The most important and major mistake to be made in her article is assuming that it is state oppression, whatever that’s meant to mean, that has stopped students turning out on mass to protest against tuition fees and economic austerity instead of the true culprits of apathy and indifference. Combined with these might also be the wicked thought that some students might actually think austerity is the necessary course of action and that the alteration to university tuition fees wasn’t that bad an idea. These students might not mobilize themselves onto the streets to criminally vandalize property or violently clash with police officers, as might be Laurie Penny’s preferred medium of political expression, but they certainly do exist. This author saw quite a few of them not too long ago at Senate House Library of the University of London who were more than pleased when police finally broke up a long running demonstration at neighboring SOAS which had made doing any studying in the library or any of the surrounding university buildings a somewhat harder task than it otherwise should be. There are those who don’t believe that conveying your opinion over whether university services should be run by private companies entitles you to occupy university property on a self-appointed mandate whilst disrupting other students who might want to use such facilities for the purpose of education. Call them old fashioned but these students believe in the ballot box and the rule of law. Some students have from in front of their own eyes seen that higher education hasn’t collapsed as protestors said it would with the alteration in tuition fees. Some have also acquainted themselves with the figures that prove that students from the most financially worst off backgrounds haven’t been adversely affected under the new system where they find themselves in the atrocious situation of having to nothing at all. We haven’t heard Miss Penny or any of her comrades admit that they were wrong on this point but it’s true to say that it isn’t just Mr. Clegg who should be giving out apologies.

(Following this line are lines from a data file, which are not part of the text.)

Relaxed surfaces of BiTeBr (Pmmn)

Miller indices refer to the conventional cell with roughly a = 4.3 Å, b = 6.2 Å, c = 8.1 Å. A slab's termination, or an adsorbate's site, needn't be the most stable one. Unless it was free, the lattice is the bulk crystal's, which may come from another functional.

A (001) slab (4 Bi, 4 Br and 4 Te atoms), relaxed in r2SCAN+rVV10:
12
Lattice="4.2496 0 0 0 6.2385 0 0 0 28.7578" pbc="T T F"
Br 3.187 1.56 7.292
Te 1.062 4.679 9.114
Bi 1.062 1.56 9.329
Bi 3.187 4.679 11.338
Te 3.187 1.56 11.553
Br 1.062 4.679 13.383
Br 3.187 1.56 15.374
Te 1.062 4.679 17.205
Bi 1.062 1.56 17.42
Bi 3.187 4.679 19.429
Te 3.187 1.56 19.643
Br 1.062 4.679 21.466

A (012) slab (10 Bi, 10 Br and 10 Te atoms), relaxed in r2SCAN+rVV10:
30
Lattice="4.2496 0 0 0 14.869 0 0 0 31.6894" pbc="T T F"
Br 1.062 1.075 7.185
Te 3.187 12.309 7.254
Bi 3.187 14.805 8.854
Bi 1.062 11.255 9.201
Te 3.187 2.794 10.577
Br 1.062 6.475 10.669
Te 1.062 13.69 10.847
Br 3.187 10.066 10.866
Bi 3.187 5.301 12.333
Bi 1.062 1.651 12.481
Te 3.187 8.004 14.029
Br 1.062 11.691 14.082
Br 3.187 0.487 14.164
Te 1.062 4.117 14.254
Bi 3.187 10.545 15.763
Bi 1.062 6.832 15.927
Te 3.187 13.259 17.435
Br 1.062 2.021 17.525
Br 3.187 5.685 17.607
Te 1.062 9.373 17.661
Bi 3.187 0.857 19.209
Bi 1.062 12.076 19.356
Te 3.187 3.687 20.843
Br 1.062 7.311 20.823
Br 3.187 10.902 21.021
Te 1.062 14.583 21.113
Bi 3.187 6.122 22.489
Bi 1.062 2.572 22.836
Te 1.062 5.068 24.435
Br 3.187 1.432 24.505

A (011) slab (6 Bi, 6 Br and 6 Te atoms), relaxed in r2SCAN+rVV10:
18
Lattice="4.2496 0 0 0 10.2142 0 0 0 28.2356" pbc="T T F"
Te 3.187 5.612 7.171
Br 1.062 9.149 8.302
Bi 1.062 3.973 8.687
Bi 3.187 7.479 9.464
Br 3.187 2.311 9.876
Te 1.062 5.786 10.983
Te 3.187 9.45 12.198
Br 1.062 2.744 13.397
Bi 1.062 7.764 13.685
Bi 3.187 1.074 14.551
Br 3.187 6.094 14.839
Te 1.062 9.602 16.038
Te 3.187 3.051 17.253
Br 1.062 6.526 18.36
Bi 1.062 1.358 18.772
Bi 3.187 4.865 19.549
Br 3.187 9.903 19.933
Te 1.062 3.226 21.064

Relaxed structures: ScInGa2O6

One point defect at a time was put into ScInGa2O6: Ga vacancy; Sc-on-Ga antisite; Sc interstitial. The perfect cell has 30 atoms. Its lattice was held, and the atoms relaxed.

ScInGa2O6 (P-3m1), relaxed in PBEsol (Quantum ESPRESSO):
{"group": "P-3m1", "cell": {"a": 3.308, "c": 11.855}, "sites": [["Ga", "2d", "1/3", "2/3", 0.2554], ["In", "1a", 0, 0, 0], ["O", "2c", 0, 0, 0.2571], ["O", "2d", "1/3", "2/3", 0.0897], ["O", "2d", "1/3", "2/3", 0.4191], ["Sc", "1b", 0, 0, 0.5]]}

A neutral Ga vacancy in ScInGa2O6 (P-3m1), 30-atom cell, spin-polarized, relaxed in PBEsol (Quantum ESPRESSO):
{"group": "P31m", "cell": {"a": 5.73, "c": 11.855}, "sites": [["Ga", "2b", "1/3", "2/3", 0.2518], ["Ga", "3c", 0, 0.3336, 0.7428], ["In", "3c", 0, 0.6688, 0.9992], ["O", "1a", 0, 0, 0.0827], ["O", "1a", 0, 0, 0.4291], ["O", "2b", "1/3", "2/3", 0.0879], ["O", "2b", "1/3", "2/3", 0.4234], ["O", "3c", 0, 0.3324, 0.5797], ["O", "3c", 0, 0.3372, 0.9078], ["O", "3c", 0, 0.6446, 0.2716], ["O", "3c", 0, 0.6668, 0.7411], ["Sc", "3c", 0, 0.666, 0.4936]]}

A neutral Sc-on-Ga antisite in ScInGa2O6 (P-3m1), 30-atom cell, relaxed in PBEsol (Quantum ESPRESSO):
{"group": "P31m", "cell": {"a": 5.73, "c": 11.855}, "sites": [["Ga", "2b", "1/3", "2/3", 0.256], ["Ga", "3c", 0, 0.3339, 0.745], ["In", "3c", 0, 0.6655, 0.9975], ["O", "1a", 0, 0, 0.082], ["O", "1a", 0, 0, 0.4262], ["O", "2b", "1/3", "2/3", 0.0882], ["O", "2b", "1/3", "2/3", 0.4208], ["O", "3c", 0, 0.3349, 0.9086], ["O", "3c", 0, 0.3353, 0.5825], ["O", "3c", 0, 0.6535, 0.256], ["O", "3c", 0, 0.6676, 0.7418], ["Sc", "1a", 0, 0, 0.256], ["Sc", "3c", 0, 0.6659, 0.504]]}

A neutral Sc interstitial in ScInGa2O6 (P-3m1), 30-atom cell, spin-polarized, relaxed in PBEsol (Quantum ESPRESSO):
{"group": "P31m", "cell": {"a": 5.73, "c": 11.855}, "sites": [["Ga", "1a", 0, 0, 0.7435], ["Ga", "2b", "1/3", "2/3", 0.7388], ["Ga", "3c", 0, 0.6107, 0.2774], ["In", "3c", 0, 0.3484, 0.9817], ["O", "1a", 0, 0, 0.5818], ["O", "1a", 0, 0, 0.9045], ["O", "2b", "1/3", "2/3", 0.5825], ["O", "2b", "1/3", "2/3", 0.8985], ["O", "3c", 0, 0.2838, 0.2617], ["O", "3c", 0, 0.3318, 0.7345], ["O", "3c", 0, 0.6541, 0.4332], ["O", "3c", 0, 0.6763, 0.0813], ["Sc", "1a", 0, 0, 0.1528], ["Sc", "3c", 0, 0.3309, 0.5134]]}

Relaxed crystal structures

Pt3Al (R-3c), relaxed in r2SCAN:
{"group": "R-3c", "cell": {"a": 5.506, "c": 13.462}, "sites": [["Al", "6a", 0, 0, 0.25], ["Pt", "18e", 0.5254, 0, 0.25]]}

Pt7Al (P4/mmm), relaxed in r2SCAN:
{"group": "P4/mmm", "cell": {"a": 3.913, "c": 7.849}, "sites": [["Al", "1a", 0, 0, 0], ["Pt", "1b", 0, 0, 0.5], ["Pt", "1c", 0.5, 0.5, 0], ["Pt", "1d", 0.5, 0.5, 0.5], ["Pt", "4i", 0, 0.5, 0.2418]]}

YPt3 (Pm-3m), relaxed in PBEsol:
{"group": "Pm-3m", "cell": {"a": 4.063}, "sites": [["Y", "1a", 0, 0, 0], ["Pt", "3c", 0, 0.5, 0.5]]}

Relaxed structures: Ta2Nb4C3

One point defect at a time was put into Ta2Nb4C3: Nb vacancy (site 4 of 4); Ta vacancy (site 2 of 2). The perfect cell has 27 atoms. Its lattice was held, and the atoms relaxed.

A neutral Nb vacancy (site 4 of 4) in Ta2Nb4C3 (Cm), 27-atom cell, relaxed in LDA:
26
Lattice="-5.5882 -4.6317 0.0092 5.5882 -4.6317 -0.0092 -1.7458 0 7.0498" pbc="T T T"
Ta -3.694 -6.138 0.967
Ta 1.954 -4.632 0.99
Ta -3.694 -3.125 0.967
C 3.351 -6.231 1.164
C -2.141 -4.632 1.171
C 3.351 -3.032 1.164
Nb -0.663 -6.224 1.359
Nb -0.663 -3.039 1.359
Nb -2.375 -7.747 3.304
Nb -2.384 -4.632 3.316
Nb -2.375 -1.516 3.304
C -0.882 -6.189 3.522
C -0.882 -3.075 3.522
C 4.687 -4.632 3.606
Nb 0.605 -7.756 3.685
Nb 0.596 -4.632 3.73
Nb 0.605 -1.508 3.685
Ta -1.098 -6.184 5.68
Ta -6.684 -4.632 5.733
Ta -1.098 -3.079 5.68
C 0.413 -7.708 5.856
C 0.401 -4.632 5.886
C 0.413 -1.556 5.856
Nb -3.642 -4.632 6.05
Nb 1.932 -6.161 6.105
Nb 1.932 -3.102 6.105

A neutral Ta vacancy (site 2 of 2) in Ta2Nb4C3 (Cm), 27-atom cell, relaxed in LDA:
26
Lattice="-5.5882 -4.6317 0.0092 5.5882 -4.6317 -0.0092 -1.7458 0 7.0498" pbc="T T T"
Ta 1.895 -4.642 0.934
Ta -3.693 -3.078 0.943
Ta -3.7 -6.176 1.001
C 3.403 -6.176 1.154
C -2.191 -4.618 1.192
C 3.397 -3.102 1.183
Nb -0.664 -6.176 1.325
Nb 4.925 -4.625 1.358
Nb -0.663 -3.094 1.367
Nb -2.363 -1.544 3.316
Nb -2.373 -7.689 3.359
C -0.868 -6.176 3.44
Nb -2.373 -4.662 3.359
C -0.884 -9.252 3.539
C -0.884 -3.099 3.539
Nb 0.608 -7.69 3.746
Nb 0.608 -4.661 3.746
Nb 0.622 -1.544 3.724
Ta -6.688 -4.596 5.701
Ta -1.1 -3.124 5.692
C 0.448 -4.571 5.881
C -5.14 -3.148 5.89
C 0.364 -1.544 5.875
Nb 1.866 -6.176 6.041
Nb -3.653 -4.67 6.081
Nb 1.935 -3.049 6.072

Relaxed crystal structures

PrCuS2 (P21/c), relaxed in r2SCAN:
{"group": "P2_1/c", "cell": {"a": 6.564, "b": 7.242, "c": 6.899, "beta": 97.8}, "sites": [["Pr", "4e", 0.1906, 0.052, 0.3013], ["Cu", "4e", 0.4243, 0.66, 0.4468], ["S", "4e", 0.0886, 0.7253, 0.4983], ["S", "4e", 0.4136, 0.1157, 0.725]]}

RbCu2I3 (Pnma), relaxed in r2SCAN:
{"group": "Pnma", "cell": {"a": 14.194, "b": 5.226, "c": 11.189}, "sites": [["Rb", "4c", 0.1793, 0.25, 0.0216], ["Cu", "8d", 0.0237, 0.0008, 0.3406], ["I", "4c", 0.1053, 0.25, 0.5271], ["I", "4c", 0.3329, 0.25, 0.752], ["I", "4c", 0.4343, 0.25, 0.3274]]}
Relaxed structures: P63/mmc Co(0001) on Pnma SrCO3(100)

8 cells of Co(0001) on 1 of SrCO3(100), with [11-20] along [010]; the film is strained by +3.5% and −1.6% in the plane and −1.1% along its normal. The learned potential PET-MAD placed the film on the substrate, for up to three pairs of terminations. DFT then relaxed up to 6 Å on each side of the interface, with the rest of the substrate held and the rest of the film rigid, and the same atoms of each slab alone.

The strained slab of P63/mmc Co(0001) alone (Co48), relaxed in r2SCAN+rVV10:
48
Lattice="5.1074 0 0 0 8.4067 0 0 0 23.04" pbc="T T F"
Co 1.271 0.63 6.609
Co 3.825 0.63 6.609
Co 2.548 2.731 6.609
Co 5.101 2.731 6.609
Co 1.271 4.833 6.609
Co 3.825 4.833 6.609
Co 2.548 6.935 6.609
Co 5.101 6.935 6.609
Co 2.548 1.272 8.517
Co 5.101 1.272 8.517
Co 1.271 3.374 8.517
Co 3.824 3.374 8.517
Co 2.548 5.476 8.517
Co 5.101 5.476 8.517
Co 1.271 7.577 8.517
Co 3.824 7.577 8.517
Co 1.271 0.663 10.558
Co 3.824 0.664 10.558
Co 2.548 2.765 10.558
Co 5.101 2.765 10.558
Co 1.271 4.867 10.558
Co 3.824 4.867 10.558
Co 2.548 6.969 10.558
Co 5.101 6.969 10.558
Co 2.548 1.308 12.51
Co 5.101 1.308 12.51
Co 1.271 3.41 12.51
Co 3.825 3.41 12.51
Co 2.548 5.511 12.51
Co 5.101 5.511 12.51
Co 1.271 7.613 12.51
Co 3.825 7.613 12.51
Co 1.271 0.608 14.49
Co 3.825 0.608 14.49
Co 2.548 2.709 14.49
Co 5.101 2.709 14.49
Co 1.271 4.811 14.49
Co 3.825 4.811 14.49
Co 2.548 6.913 14.49
Co 5.101 6.913 14.49
Co 2.548 1.308 16.47
Co 5.101 1.308 16.47
Co 1.271 3.41 16.47
Co 3.825 3.41 16.47
Co 2.548 5.511 16.47
Co 5.101 5.511 16.47
Co 1.271 7.613 16.47
Co 3.825 7.613 16.47

Relaxed structures: KEuPdO3

Films of KEuPdO3 with (100) faces were cut to different thicknesses. Each has the bulk's composition, and bare surfaces. The in-plane lattice was held at the bulk's, and all atoms relaxed.

KEuPdO3 (C2/m), spin-polarized, relaxed in PBEsol:
{"group": "C2/m", "cell": {"a": 13.003, "b": 3.901, "c": 7.313, "beta": 104.54}, "sites": [["Eu", "4i", 0.1515, 0, 0.5764], ["K", "4i", 0.1436, 0, 0.0635], ["O", "4i", 0.0062, 0, 0.3076], ["O", "4i", 0.1526, 0.5, 0.7771], ["O", "4i", 0.1673, 0.5, 0.3664], ["Pd", "4i", 0.0059, 0.5, 0.2794]]}

The (100) surface of KEuPdO3 (C2/m), 6.3 Å film, spin-polarized, relaxed in PBEsol:
12
Lattice="7.3129 0 0 0 3.9006 0 0 0 17.2126" pbc="T T F"
O 3.813 0 6.599
O 6.764 0 6.599
K 1.632 1.95 6.685
Eu 5.288 1.95 6.738
Pd 3.647 0 8.606
Pd 6.93 0 8.606
O 3.891 1.95 8.606
O 6.686 1.95 8.606
K 1.632 1.95 10.527
Eu 5.288 1.95 10.475
O 3.813 0 10.613
O 6.764 0 10.613

The (100) surface of KEuPdO3 (C2/m), 12.6 Å film, spin-polarized, relaxed in PBEsol:
24
Lattice="7.3129 0 0 0 3.9006 0 0 0 23.5059" pbc="T T F"
O 3.845 0 6.561
O 6.787 0 6.66
K 1.643 1.95 6.683
Eu 5.305 1.95 6.75
O 3.837 1.95 8.538
Pd 3.653 0 8.562
O 6.665 1.95 8.639
Pd 6.915 0 8.658
K 1.628 1.95 10.393
Eu 5.212 1.95 10.527
O 3.753 0 10.566
O 6.802 0 10.695
O 5.407 1.95 12.811
O 1.143 1.95 12.939
Eu 6.997 0 12.978
K 3.268 0 13.113
Pd 5.294 1.95 14.848
O 5.543 0 14.867
Pd 1.243 1.95 14.944
O 1.059 0 14.968
K 3.253 0 16.822
Eu 6.904 0 16.756
O 5.422 1.95 16.846
O 1.051 1.95 16.945

The (100) surface of KEuPdO3 (C2/m), 18.9 Å film, spin-polarized, relaxed in PBEsol:
36
Lattice="7.3129 0 0 0 3.9006 0 0 0 29.7991" pbc="T T F"
O 3.845 0 6.561
O 6.787 0 6.663
K 1.641 1.95 6.685
Eu 5.304 1.95 6.751
O 3.834 1.95 8.536
Pd 3.648 0 8.562
O 6.667 1.95 8.639
Pd 6.917 0 8.661
K 1.623 1.95 10.409
Eu 5.21 1.95 10.525
O 3.746 0 10.566
O 6.803 0 10.698
O 5.405 1.95 12.797
Eu 6.983 0 12.989
O 1.131 1.95 12.976
K 3.254 0 13.11
O 5.493 0 14.824
Pd 5.3 1.95 14.828
O 1.035 0 14.976
Pd 1.228 1.95 14.971
K 3.274 0 16.689
Eu 6.858 0 16.81
O 5.397 1.95 16.823
O 1.123 1.95 17.002
O 7.038 0 19.101
O 2.782 0 19.233
Eu 1.318 1.95 19.274
K 4.905 1.95 19.39
Pd 6.924 0 21.138
Pd 2.88 0 21.237
O 7.174 1.95 21.16
O 2.694 1.95 21.263
Eu 1.223 1.95 23.048
O 7.054 0 23.136
K 4.887 1.95 23.114
O 2.682 0 23.238

Relaxed structures: ZnSnSb2

In ZnSnSb2, one Zn atom in 8 was replaced by Be or Na. All runs used one cell of 32 atoms, in which the atoms and the lattice relaxed.

Be substituting for Zn in ZnSnSb2 (I-42d), 1 in 8, relaxed in r2SCAN:
{"group": "I-4", "cell": {"a": 8.895, "c": 25.174}, "sites": [["Be", "2b", 0, 0, 0.5], ["Sb", "8g", 0.012, 0.7734, 0.4411], ["Sb", "8g", 0.0128, 0.2661, 0.1858], ["Sb", "8g", 0.0131, 0.7627, 0.9371], ["Sb", "8g", 0.014, 0.2613, 0.6882], ["Sn", "4e", 0, 0, 0.2478], ["Sn", "4f", 0, 0.5, 0.5003], ["Sn", "8g", 0.2469, 0.7527, 0.6242], ["Zn", "2a", 0, 0, 0], ["Zn", "2c", 0, 0.5, 0.25], ["Zn", "2d", 0, 0.5, 0.75], ["Zn", "8g", 0.2454, 0.7524, 0.3763]]}

Be substituting for Zn in ZnSnSb2 (I-42d), 1 in 8, relaxed in PBEsol:
{"group": "I-4", "cell": {"a": 8.848, "c": 25.028}, "sites": [["Be", "2b", 0, 0, 0.5], ["Sb", "8g", 0.0126, 0.7749, 0.4414], ["Sb", "8g", 0.0138, 0.2673, 0.1857], ["Sb", "8g", 0.0143, 0.7638, 0.937], ["Sb", "8g", 0.0151, 0.2621, 0.6882], ["Sn", "4e", 0, 0, 0.2476], ["Sn", "4f", 0, 0.5, 0.5004], ["Sn", "8g", 0.2467, 0.7528, 0.6241], ["Zn", "2a", 0, 0, 0], ["Zn", "2c", 0, 0.5, 0.25], ["Zn", "2d", 0, 0.5, 0.75], ["Zn", "8g", 0.2446, 0.7526, 0.3765]]}

Na substituting for Zn in ZnSnSb2 (I-42d), 1 in 8, relaxed in r2SCAN:
{"group": "I-4", "cell": {"a": 8.957, "c": 25.654}, "sites": [["Na", "2b", 0, 0, 0.5], ["Sb", "8g", 0.0111, 0.2668, 0.6861], ["Sb", "8g", 0.0124, 0.7627, 0.9384], ["Sb", "8g", 0.0138, 0.7486, 0.4305], ["Sb", "8g", 0.0144, 0.2568, 0.1908], ["Sn", "4e", 0, 0, 0.2546], ["Sn", "4f", 0, 0.5, 0.0021], ["Sn", "8g", 0.2434, 0.7536, 0.1263], ["Zn", "2a", 0, 0, 0], ["Zn", "2c", 0, 0.5, 0.25], ["Zn", "2d", 0, 0.5, 0.75], ["Zn", "8g", 0.2432, 0.7542, 0.8732]]}

Na substituting for Zn in ZnSnSb2 (I-42d), 1 in 8, relaxed in PBEsol:
{"group": "I-4", "cell": {"a": 8.9, "c": 25.568}, "sites": [["Na", "2b", 0, 0, 0.5], ["Sb", "8g", 0.0122, 0.2682, 0.6861], ["Sb", "8g", 0.013, 0.7637, 0.9386], ["Sb", "8g", 0.0152, 0.7489, 0.4298], ["Sb", "8g", 0.0156, 0.2574, 0.191], ["Sn", "4e", 0, 0, 0.255], ["Sn", "4f", 0, 0.5, 0.0022], ["Sn", "8g", 0.2432, 0.7541, 0.1265], ["Zn", "2a", 0, 0, 0], ["Zn", "2c", 0, 0.5, 0.25], ["Zn", "2d", 0, 0.5, 0.75], ["Zn", "8g", 0.2415, 0.7545, 0.873]]}

Relaxed structures from a DFT study of gaseous RuF2Cl2; name: dichlorodifluororuthenium

They can include metastable forms and fragments. An ion may have rearranged or come apart. Learned potentials proposed many of the starting structures.

The neutral form of RuF2Cl2 (2 Cl, 2 F and 1 Ru atoms, triplet), relaxed in ωB97X-D3(BJ):
5
pbc="F F F"
Ru -0.138 -0.084 0.379
F 0.14 1.512 1.245
F -0.671 -1.834 0.219
Cl -1.175 0.701 -1.36
Cl 1.844 -0.295 -0.484

The cation of RuF2Cl2 (2 Cl, 2 F and 1 Ru atoms, charge +1, doublet), relaxed in ωB97X-D3(BJ):
5
pbc="F F F"
Ru -0.088 -0.05 0.23
F -0.001 1.268 1.389
F -0.704 -1.681 0.456
Cl -1.055 0.719 -1.484
Cl 1.848 -0.256 -0.592

The anion of RuF2Cl2 (2 Cl, 2 F and 1 Ru atoms, charge -1, quartet), relaxed in ωB97X-D3(BJ):
5
pbc="F F F"
Ru 0 -0.001 0
F 0.441 1.752 0.5
F -0.443 -1.754 -0.501
Cl -2.101 0.702 -0.608
Cl 2.102 -0.699 0.61

Relaxed structures: Zn2SSe

One point defect at a time was put into Zn2SSe: S vacancy (site 1 of 3); Se-on-S antisite (site 2 of 3); Zn vacancy (site 4 of 6). The perfect cell has 48 atoms. Its lattice was held, and the atoms relaxed.

A neutral S vacancy (site 1 of 3) in Zn2SSe (P3m1), 48-atom cell, relaxed in PBEsol:
47
Lattice="-7.7642 0 0 3.8821 -6.724 0 0 0 19.0758" pbc="T T T"
Se -1.954 -5.614 0.802
Se 1.928 -5.598 0.814
Se -3.911 -2.261 0.779
Se 0.001 -2.26 0.814
Zn -1.912 -5.59 3.248
Zn -3.851 -2.226 3.225
Zn 1.963 -5.569 3.274
Zn 0.043 -2.244 3.274
S -3.841 -4.453 3.993
S 0.013 -4.478 4.046
S -5.774 -1.104 3.993
S -1.906 -1.103 3.978
Zn -3.792 -4.395 6.317
Zn -5.699 -1.091 6.317
Zn -1.923 -1.113 6.291
Zn 0.019 -4.475 6.39
Se -3.804 -6.682 7.126
Se -5.776 -3.338 7.185
Se 0.1 -6.72 7.335
Se -1.885 -3.281 7.335
Zn -3.338 -6.412 9.444
Zn 1.882 -3.399 9.622
Zn -1.993 -3.029 9.864
Zn -3.617 -0.216 9.864
S -0.041 -4.509 10.321
S -3.877 -4.414 10.372
S -5.759 -1.155 10.372
Zn -2.16 -1.25 12.005
Zn -0.009 -4.491 12.635
Zn -3.984 -4.558 12.706
Zn -5.937 -1.176 12.706
Se 1.853 -5.817 13.371
Se -0.227 -2.216 13.371
Se -1.982 -5.63 13.513
Se -3.935 -2.275 13.455
Zn 1.886 -5.68 15.844
Zn -0.092 -2.255 15.844
Zn -1.989 -5.634 15.941
Zn -3.925 -2.269 15.902
S 1.867 -3.407 16.562
S -0.055 -0.034 16.648
S -1.992 -3.387 16.656
S -3.927 -0.036 16.656
Zn 1.911 -3.382 18.904
Zn -1.951 -3.367 18.981
Zn -3.889 -0.01 18.981
Zn -0.026 -0.018 18.98

A neutral Se-on-S antisite (site 2 of 3) in Zn2SSe (P3m1), 48-atom cell, relaxed in PBEsol:
{"group": "P3m1", "cell": {"a": 7.764, "c": 19.076}, "sites": [["S", "1a", 0, 0, 0.5413], ["S", "1c", "2/3", "1/3", 0.8725], ["S", "3d", 0.0006, 0.5003, 0.208], ["S", "3d", 0.1667, 0.3334, 0.8742], ["S", "3d", 0.5002, 0.0005, 0.5421], ["Se", "1a", 0, 0, 0.2083], ["Se", "1b", "1/3", "2/3", 0.0423], ["Se", "1b", "1/3", "2/3", 0.7092], ["Se", "1c", "2/3", "1/3", 0.3759], ["Se", "3d", 0.1681, 0.3361, 0.3769], ["Se", "3d", 0.3327, 0.1663, 0.709], ["Se", "3d", 0.3352, 0.1676, 0.0412], ["Zn", "1a", 0, 0, 0.3347], ["Zn", "1a", 0, 0, 0.6624], ["Zn", "1b", "1/3", "2/3", 0.1699], ["Zn", "1b", "1/3", "2/3", 0.8368], ["Zn", "1c", "2/3", "1/3", 0.5042], ["Zn", "1c", "2/3", "1/3", 0.9935], ["Zn", "3d", 0.1667, 0.3334, 0.9958], ["Zn", "3d", 0.1673, 0.3345, 0.5047], ["Zn", "3d", 0.3324, 0.1662, 0.8366], ["Zn", "3d", 0.3432, 0.1716, 0.1687], ["Zn", "3d", 0.5001, 0.0002, 0.6633], ["Zn", "3d", 0.5003, 0.0006, 0.3294]]}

If the youth of this movement which no longer has any credible ideology wishes to find a new cause to fight instead of inventing fatuous substitutes for them, then perhaps they would be wise to listen to the words of Niall Ferguson who is one of the growing number of voices who have been pointing out recently that the great domestic issue of our time is not class conflict but inter-generational conflict. In the mounting up gigantic debts as the results of ever increasing welfare and social security expenditure the baby boomer generation who are set to retire in the coming decades have sold short and mortgaged the future of their children. The Tax Payer’s Alliance as well as the Institute of Economic Affairs have published the grim statistics which explain and reveal just how great these excesses are, which if not counting just the official national debt, which is growing by over £100 billion a year, and instead off balance sheet liabilities such as PFI and the mammoth un-funded liabilities of state pensions are included then the trillions of pounds that youth of today are expected to hand over to be consumed by their elders is nothing but criminal. This certainly seems like an issue that young people should be getting angry over and the reality present in the unforgiving arithmetic mentioned above makes it inevitable that such concerns will have to be addressed sometime in the near future. Perhaps Laurie Penny could reallocate the journalistic resources that she has at her disposal to rally young people and students into the much needed campaign against such financial and fiscal irresponsibility instead of complaining about cuts in government expenditure which are so far non-existent. Or if she doesn’t have the courage to bring herself to turn away from her religious commitments to revolutionary socialism then she perhaps should be good enough to step aside and make room for those who will.

But no matter what happens is it too much to ask for a moratorium on her output of such atrocious articles that give this author the urge to throw up things that he’s forgotten having ever eaten.